None of this comes cheap, though. The cost of storage and bandwidth to run an operation like this is eye-watering. So, how can they pay the bills when the product is free?
How Pexels makes money
Pexels makes money primarily through advertising, sponsorships, and referral fees.
Pexels incorporates advertising and sponsored content into its front-end in an unobtrusive way. These advertisements and sponsored visuals are carefully curated to maintain the overall user experience and ensure relevance to the target audience.
By partnering with brands and advertisers, Pexels can diversify its revenue sources and stick to its primary mission of providing free stock photos intact. The fact that its user base is comprised of early adopters, creators, and influencers means it can charge a premium to advertisers looking to tap into an extremely influential audience.
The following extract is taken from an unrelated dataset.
0.535], ["O", 0.2066, 0.006, 0.7066], ["Be", 0.9729, 0.7133, 0.6985], ["Be", 0.975, 0.5003, 0.6546], ["O", 0.5389, 0.5522, 0.4742], ["Be", 0.1623, 0.2668, 0.5836], ["Be", 0.4406, 0.1472, 0.8697], ["Be", 0.3337, 0.2426, 0.5256], ["O", 0.8678, 0.2677, 0.9021], ["Si", 0.6173, 0.3616, 0.8685], ["O", 0.1988, 0.7429, 0.4779], ["O", 0.2487, 0.5167, 0.7348], ["Be", 0.41, 0.247, 0.606], ["O", 0.5747, 0.6208, 0.7645], ["Si", 0.7565, 0.3428, 0.6242], ["O", 0.4858, 0.1716, 0.9676], ["O", 0.3033, 0.247, 0.5728], ["O", 0.102, 0.1288, 0.9086], ["Si", 0.6139, 0.7293, 0.5876], ["Si", 0.5194, 0.3666, 0.6749], ["O", 0.1269, 0.2291, 0.6328], ["Be", 0.9325, 0.0738, 0.7309], ["Si", 0.394, 0.7433, 0.6565], ["O", 0.0844, 0.9682, 0.6269], ["O", 0.5448, 0.009, 0.924], ["O", 0.5612, 0.0129, 0.4754], ["O", 0.4191, 0.8202, 0.7875], ["O", 0.131, 0.6449, 0.8872], ["O", 0.7693, 0.809, 0.6574], ["O", 0.5358, 0.8268, 0.8654], ["O", 0.378, 0.3673, 0.9963], ["Be", 0.0532, 0.8401, 0.5865], ["Be", 0.3245, 0.9799, 0.6849], ["Be", 0.7587, 0.519, 0.5753], ["O", 0.4977, 0.4309, 0.8481], ["Be", 0.0026, 0.959, 0.6683], ["O", 0.1619, 0.8448, 0.7725], ["O", 0.1509, 0.1342, 0.992], ["Be", 0.3494, 0.5783, 0.6998], ["O", 0.3766, 0.3912, 0.4453], ["Si", 0.5845, 0.1387, 0.502], ["Be", 0.2108, 0.1039, 0.9407], ["O", 0.4267, 0.3538, 0.6364], ["O", 0.9008, 0.617, 0.6723], ["O", 0.8923, 0.5281, 0.5574], ["O", 0.9129, 0.0657, 0.6808], ["O", 0.0747, 0.1238, 0.5632], ["O", 0.7013, 0.6674, 0.837], ["O", 0.4601, 0.2095, 0.51], ["Be", 0.2799, 0.7702, 0.7861], ["Be", 0.0929, 0.3777, 0.819], ["O", 0.7216, 0.834, 0.9056], ["O", 0.8378, 0.1134, 0.8392], ["O", 0.0863, 0.8932, 0.5402], ["O", 0.3222, 0.8756, 0.6516], ["O", 0.2233, 0.2746, 0.7144], ["Be", 0.9857, 0.5519, 0.5195], ["Be", 0.1375, 0.3094, 0.6747], ["Be", 0.6003, 0.6529, 0.4991], ["Be", 0.0006, 0.637, 0.8687], ["Be", 0.5998, 0.1575, 0.9361], ["Be", 0.334, 0.1099, 0.8095], ["O", 0.1125, 0.645, 0.9769], ["O", 0.7185, 0.6311, 0.6075], ["O", 0.2221, 0.2791, 0.4912], ["O", 0.9121, 0.757, 0.9552], ["Be", 0.8311, 0.8559, 0.9384], ["O", 0.4461, 0.0431, 0.6907], ["Be", 0.9775, 0.6478, 0.5784], ["O", 0.0244, 0.8482, 0.6988], ["Be", 0.8241, 0.2798, 0.9534], ["Be", 0.6979, 0.623, 0.7898], ["O", 0.7574, 0.1899, 0.6209]]}, "structure_after_r2scan": {"lattice_angstrom": [[10.88, 0.0, 0.0], [0.0, 10.88, 0.0], [0.0, 0.0, 31.387]], "sites_fractional": [["Si", 0.9728, 0.9863, 0.4343], ["Si", 0.2748, 0.287, 0.4367], ["Si", 0.975, 0.457, 0.4331], ["Si", 0.2674, 0.7769, 0.431], ["Si", 0.483, 0.9692, 0.4302], ["Si", 0.7535, 0.2675, 0.4309], ["Si", 0.4834, 0.4933, 0.4292], ["Si", 0.7698, 0.7732, 0.4359], ["Si", 0.1245, 0.3685, 0.3898], ["Si", 0.3741, 0.128, 0.3951], ["Si", 0.1226, 0.885, 0.391], ["Si", 0.3694, 0.6305, 0.3885], ["Si", 0.6206, 0.3793, 0.3878], ["Si", 0.8667, 0.1245, 0.3906], ["Si", 0.6276, 0.8681, 0.3883], ["Si", 0.8786, 0.6239, 0.3954], ["Si", 0.9978, 0.2445, 0.3467], ["Si", 0.2503, 0.0064, 0.3478], ["Si", 0.0015, 0.7492, 0.3487], ["Si", 0.2469, 0.5005, 0.3465], ["Si", 0.4979, 0.2475, 0.3472], ["Si", 0.7475, 0.999, 0.3459], ["Si", 0.4997, 0.7474, 0.3453], ["Si", 0.753, 0.5038, 0.3476], ["Si", 0.125, 0.125, 0.3033], ["Si", 0.375, 0.375, 0.3033], ["Si", 0.125, 0.625, 0.3033], ["Si", 0.375, 0.875, 0.3033], ["Si", 0.625, 0.125, 0.3033], ["Si", 0.875, 0.375, 0.3033], ["Si", 0.625, 0.625, 0.3033], ["Si", 0.875, 0.875, 0.3033], ["Si", 0.0, 0.0, 0.26], ["Si", 0.25, 0.25, 0.26], ["Si", 0.0, 0.5, 0.26], ["Si", 0.25, 0.75, 0.26], ["Si", 0.5, 0.0, 0.26], ["Si", 0.75, 0.25, 0.26], ["Si", 0.5, 0.5, 0.26], ["Si", 0.75, 0.75, 0.26], ["Si", 0.125, 0.375, 0.2166], ["Si", 0.375, 0.125, 0.2166], ["Si", 0.125, 0.875, 0.2166], ["Si", 0.375, 0.625, 0.2166], ["Si", 0.625, 0.375, 0.2166], ["Si", 0.875, 0.125, 0.2166], ["Si", 0.625, 0.875, 0.2166], ["Si", 0.875, 0.625, 0.2166], ["Si", 0.0, 0.25, 0.1733], ["Si", 0.25, 0.0, 0.1733], ["Si", 0.0, 0.75, 0.1733], ["Si", 0.25, 0.5, 0.1733], ["Si", 0.5, 0.25, 0.1733], ["Si", 0.75, 0.0, 0.1733], ["Si", 0.5, 0.75, 0.1733], ["Si", 0.75, 0.5, 0.1733], ["Si", 0.125, 0.125, 0.13], ["Si", 0.375, 0.375, 0.13], ["Si", 0.125, 0.625, 0.13], ["Si", 0.375, 0.875, 0.13], ["Si", 0.625, 0.125, 0.13], ["Si", 0.875, 0.375, 0.13], ["Si", 0.625, 0.625, 0.13], ["Si", 0.875, 0.875, 0.13], ["Si", 0.0042, 0.9911, 0.0878], ["Si", 0.2433, 0.257, 0.0892], ["Si", 0.0003, 0.5001, 0.0862], ["Si", 0.2505, 0.7485, 0.0829], ["Si", 0.5071, 0.9925, 0.0869], ["Si", 0.7507, 0.2506, 0.0875], ["Si", 0.4992, 0.5004, 0.0852], ["Si", 0.7515, 0.755, 0.0837], ["Si", 0.1339, 0.388, 0.0414], ["Si", 0.3692, 0.1211, 0.0534], ["Si", 0.1103, 0.8637, 0.039], ["Si", 0.3812, 0.6265, 0.0372], ["Si", 0.6208, 0.365, 0.0429], ["Si", 0.8832, 0.124, 0.0485], ["Si", 0.6354, 0.8892, 0.0357], ["Si", 0.8744, 0.6193, 0.042], ["Si", 0.0321, 0.2265, 0.0094], ["Si", 0.2335, 0.0165, 0.0102], ["Si", 0.9958, 0.7242, 0.9913], ["Si", 0.2807, 0.4779, 0.993], ["Si", 0.4651, 0.2529, 0.007], ["Si", 0.764, 0.043, 0.9934], ["Si", 0.5417, 0.7232, 0.9964], ["Si", 0.7334, 0.5037, 0.0011], ["O", 0.2468, 0.6294, 0.8071], ["O", 0.3781, 0.8715, 0.4462], ["O", 0.8616, 0.3643, 0.4455], ["Be", 0.1817, 0.8644, 0.6245], ["O", 0.6916, 0.8496, 0.5778], ["O", 0.2307, 0.3884, 0.8163], ["O", 0.8827, 0.5456, 0.8817], ["O", 0.2911, 0.6119, 0.6487], ["Be", 0.8201, 0.4402, 0.9101], ["Be", 0.5198, 0.7397, 0.7433], ["O", 0.0817, 0.3532, 0.5545], ["Si", 0.4674, 0.1107, 0.7315], ["O", 0.5666, 0.2217, 0.8883], ["O", 0.8159, 0.0182, 0.7589], ["O", 0.0538, 0.4742, 0.7862], ["O", 0.8726, 0.9838, 0.5454], ["O", 0.9799, 0.9386, 0.8146], ["Be", 0.1968, 0.1214, 0.7305], ["O", 0.0176, 0.0514, 0.4794], ["Be", 0.663, 0.9502, 0.7583], ["Be", 0.1244, 0.8862, 0.7268], ["Be", 0.6338, 0.1343, 0.5891], ["Be", 0.738, 0.9614, 0.5476], ["O", 0.6296, 0.8351, 0.7292], ["O", 0.1886, 0.0858, 0.8251], ["Be", 0.5366, 0.0528, 0.6526], ["O", 0.3219, 0.123, 0.9009], ["Be", 0.2041, 0.5139, 0.7859], ["O", 0.7239, 0.8908, 0.815], ["O", 0.9558, 0.2498, 0.9645], ["Be", 0.7806, 0.0812, 0.6573], ["O", 0.0628, 0.4213, 0.6824], ["Be", 0.6825, 0.8714, 0.6846], ["O", 0.0532, 0.5401, 0.6096], ["O", 0.3902, 0.2159, 0.8288], ["Be", 0.2955, 0.3631, 0.7319], ["O", 0.6398, 0.6123, 0.9838], ["O", 0.9782, 0.2792, 0.8253], ["O", 0.6907, 0.2133, 0.4744], ["Be", 0.4046, 0.061, 0.9396], ["Be", 0.4995, 0.4912, 0.747], ["O", 0.6516, 0.0802, 0.5438], ["O", 0.1613, 0.75, 0.5994], ["O", 0.5042, 0.7398, 0.622], ["O", 0.6646, 0.005, 0.6657], ["O", 0.6616, 0.3646, 0.6614], ["Si", 0.0103, 0.0112, 0.5298], ["Be", 0.7859, 0.6583, 0.6466], ["Si", 0.4112, 0.8617, 0.8332], ["O", 0.8317, 0.9704, 0.9564], ["O", 0.6803, 0.4564, 0.8905], ["Be", 0.0439, 0.8149, 0.8021], ["O", 0.7108, 0.731, 0.4802], ["Be", 0.6803, 0.7918, 0.8486], ["O", 0.5734, 0.0573, 0.7601], ["Si", 0.8481, 0.2466, 0.8456], ["O", 0.7155, 0.1696, 0.9641], ["O", 0.5048, 0.7763, 0.9484], ["O", 0.4114, 0.3868, 0.7669], ["Si", 0.3787, 0.3559, 0.8163], ["O", 0.72, 0.3117, 0.83], ["O", 0.9853, 0.6881, 0.8169], ["Be", 0.987, 0.4217, 0.5835], ["O", 0.2903, 0.9953, 0.9618], ["O", 0.0523, 0.0926, 0.753], ["O", 0.4162, 0.7047, 0.7034], ["Si", 0.9565, 0.5873, 0.7777], ["O", 0.794, 0.4224, 0.9606], ["O", 0.8156, 0.5605, 0.7722], ["Be", 0.0777, 0.0478, 0.7986], ["O", 0.5578, 0.6676, 0.5419], ["O", 0.3361, 0.113, 0.7573], ["O", 0.509, 0.2389, 0.7081], ["O", 0.2842, 0.8084, 0.8524], ["Be", 0.0848, 0.0961, 0.6111], ["O", 0.2529, 0.4985, 0.943], ["Be", 0.2237, 0.6793, 0.8529], ["Be", 0.1153, 0.3587, 0.5074], ["O", 0.694, 0.3801, 0.5778], ["Be", 0.9879, 0.2168, 0.9183], ["Be", 0.1715, 0.62, 0.6172], ["O", 0.8909, 0.3826, 0.6244], ["O", 0.8758, 0.8771, 0.4478], ["O", 0.42, 0.0087, 0.8351], ["Be", 0.8086, 0.8205, 0.6069], ["Be", 0.1593, 0.5967, 0.9322], ["Si", 0.5697, 0.8588, 0.9122], ["Be", 0.1186, 0.7576, 0.5075], ["O", 0.5096, 0.1243, 0.6116], ["O", 0.0398, 0.465, 0.4821], ["O", 0.924, 0.7583, 0.5923], ["Be", 0.748, 0.5677, 0.8664], ["O", 0.0253, 0.6262, 0.733], ["Be", 0.1022, 0.5064, 0.7173], ["O", 0.4634, 0.472, 0.6982], ["Be", 0.1994, 0.1177, 0.8719], ["Si", 0.8356, 0.9855, 0.8093], ["O", 0.046, 0.6616, 0.5342], ["O", 0.2011, 0.9904, 0.7061], ["Be", 0.9653, 0.702, 0.6957], ["Be", 0.9693, 0.4861, 0.6517], ["O", 0.5468, 0.5534, 0.4693], ["Be", 0.1578, 0.2496, 0.579], ["Be", 0.4372, 0.1351, 0.8671], ["Be", 0.3348, 0.2362, 0.5224], ["O", 0.8668, 0.2848, 0.8971], ["Si", 0.609, 0.3488, 0.8641], ["O", 0.1993, 0.7231, 0.4721], ["O", 0.2421, 0.5034, 0.7314], ["Be", 0.4046, 0.2276, 0.6029], ["O", 0.568, 0.6045, 0.7617], ["Si", 0.7514, 0.3279, 0.621], ["O", 0.4812, 0.1671, 0.9645], ["O", 0.3001, 0.2318, 0.5693], ["O", 0.099, 0.1421, 0.9058], ["Si", 0.6092, 0.7206, 0.5845], ["Si", 0.5146, 0.3488, 0.6724], ["O", 0.1233, 0.2217, 0.6294], ["Be", 0.9256, 0.0653, 0.7305], ["Si", 0.3866, 0.7315, 0.653], ["O", 0.0835, 0.9649, 0.6288], ["O", 0.5367, 0.0019, 0.9204], ["O", 0.56, 0.0098, 0.4728], ["O", 0.4148, 0.8045, 0.7845], ["O", 0.1245, 0.6318, 0.8846], ["O", 0.7651, 0.7966, 0.6544], ["O", 0.5267, 0.815, 0.8636], ["O", 0.3781, 0.3637, 0.9915], ["Be", 0.0491, 0.7888, 0.57], ["Be", 0.3147, 0.9637, 0.6821], ["Be", 0.7523, 0.506, 0.572], ["O", 0.489, 0.4187, 0.8438], ["Be", 0.9993, 0.9513, 0.6679], ["O", 0.1541, 0.8303, 0.7714], ["O", 0.1435, 0.1333, 0.9894], ["Be", 0.344, 0.5643, 0.6963], ["O", 0.3787, 0.3919, 0.443], ["Si", 0.5866, 0.1344, 0.4995], ["Be", 0.2026, 0.1057, 0.9391], ["O", 0.4223, 0.333, 0.6339], ["O", 0.896, 0.6046, 0.6682], ["O", 0.8881, 0.5166, 0.5542], ["O", 0.905, 0.0555, 0.6806], ["O", 0.0764, 0.1095, 0.5617], ["O", 0.6951, 0.6561, 0.835], ["O", 0.464, 0.2077, 0.5083], ["Be", 0.272, 0.758, 0.7873], ["Be", 0.0834, 0.3594, 0.8129], ["O", 0.7139, 0.826, 0.9021], ["O", 0.8267, 0.0997, 0.8422], ["O", 0.0871, 0.8806, 0.5328], ["O", 0.3095, 0.8603, 0.6482], ["O", 0.217, 0.2607, 0.7114], ["Be", 0.9833, 0.5476, 0.5172], ["Be", 0.1325, 0.2975, 0.6717], ["Be", 0.6015, 0.6541, 0.4956], ["Be", 0.9935, 0.6227, 0.8667], ["Be", 0.5942, 0.1494, 0.9336], ["Be", 0.3273, 0.0967, 0.8071], ["O", 0.1109, 0.6481, 0.974], ["O", 0.711, 0.6182, 0.6043], ["O", 0.2249, 0.2764, 0.4881], ["O", 0.9099, 0.7511, 0.9505], ["Be", 0.8232, 0.847, 0.9355], ["O", 0.4369, 0.0277, 0.6878], ["Be", 0.9648, 0.6262, 0.5785], ["O", 0.0165, 0.8364, 0.6974], ["Be", 0.8133, 0.2766, 0.957], ["Be", 0.6903, 0.6098, 0.7879], ["O", 0.7512, 0.1752, 0.6189]]}, "definitions": "The barrier for holes is the channel's valence edge less the insulator's, and that for electrons is the insulator's conduction edge less the channel's. By our own rule, the glass's valence edge passes over one filled level for every 20 anions, which in oxides usually puts it 0.2 to 0.7 eV under the highest, and with nitrogen can put it further. Its conduction edge passes over up to as many empty levels that are spread over fewer than ten atoms.", "run_times": ["r²SCAN and HSE06 on the channel's crystal in our DFT code (8 atoms): 26 s on 16 vCPUs (Intel Xeon).", "melt, quench and vibrations of the glass with PET-MAD, 6 runs (143 atoms): 2,353 to 3,556 s each on 4 vCPUs (AMD EPYC).", "r²SCAN relaxation of the glass in our DFT code, 6 runs (143 atoms): 131 to 321 s each on 16 vCPUs (AMD EPYC, Intel Xeon).", "levels of the glass in our DFT code, once with HSE06 and twice with dielectric-dependent PBE0, 6 runs (143 atoms): 154 to 404 s each on 16 vCPUs (AMD EPYC, Intel Xeon).", "melt and quench of the insulator on the channel with PET-MAD, 10 runs (258 atoms): 730 to 1,785 s each on 16 vCPUs (AMD EPYC, Intel Xeon).", "r²SCAN relaxation of the stack in our DFT code, 10 runs (258 atoms): 112 to 504 s each on 16 vCPUs (AMD EPYC, Intel Xeon)."]}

Pexels has established partnerships with design software makers like Canva. Pexels earns referral fees through these collaborations when users leverage its tools and services, contributing to the company's overall revenue.
Future growth engine
The potential for Pexels to generate revenue on a standalone basis outside Canva — which charges its users for access to the Pexels library — is promising, driven by several factors that can further solidify its position as a leading platform for free stock photos. That being said, it's unlikely Canva will change much, given its valuation and trajectory.
Expanding the content library
Pexels can continue to grow its content library by attracting more photographers and content creators to contribute their work.
If Pexels can foster an engaged community and incentivize photographers to share their images, it can improve the overall user experience and retention.
Monetizing premium features
Introducing a premium-level paid subscription plan, perhaps called "Pexels Plus," and giving subscribers access to exclusive features and benefits would bring it closer in line with competitors and open a new source of revenue.
Such a paid plan could offer advanced editing tools, templates, access to premium content libraries, integrations with more third-party services, and more.
Adopting generative AI
Pexels can explore the use of generative AI to create unique and original visual content. By training AI models on existing images in the Pexels library, the platform can generate new images that meet specific criteria or artistic styles. This approach can expand the collection rapidly, providing users with fresh and diverse visuals.
Generative AI can also be incorporated into advanced image enhancement and editing tools to automatically adjust lighting, color grading, or remove unwanted objects from images.
Pexels also offers an API, which allows third-party developers to access and use the platform's content for their applications and services.
This could be monetized in return for more favorable rate limits and access to additional services.
Partnerships and integrations
Forming strategic partnerships with leading design software, content management systems, and social media platforms can fuel Pexels' growth in the future as it has in the past.
Integrating Pexels directly into popular tools and platforms can streamline the workflow for designers, bloggers, and marketers, making it even more convenient to access and utilize Pexels' vast image library — and reduce churn.
Some of Pexels' most notable competitors include:
- Unsplash. A leading free stock image service offering a vast library of high-quality photos for personal and commercial use.
- Pixabay. A popular platform for sharing and downloading free images, videos, and illustrations, catering to diverse content needs.
- Shutterstock. A well-established stock image and video platform that offers users access to a massive library of content through a subscription-based model.
- Getty Images. A renowned premium visual content provider known for its extensive collection of high-quality images, videos, and music.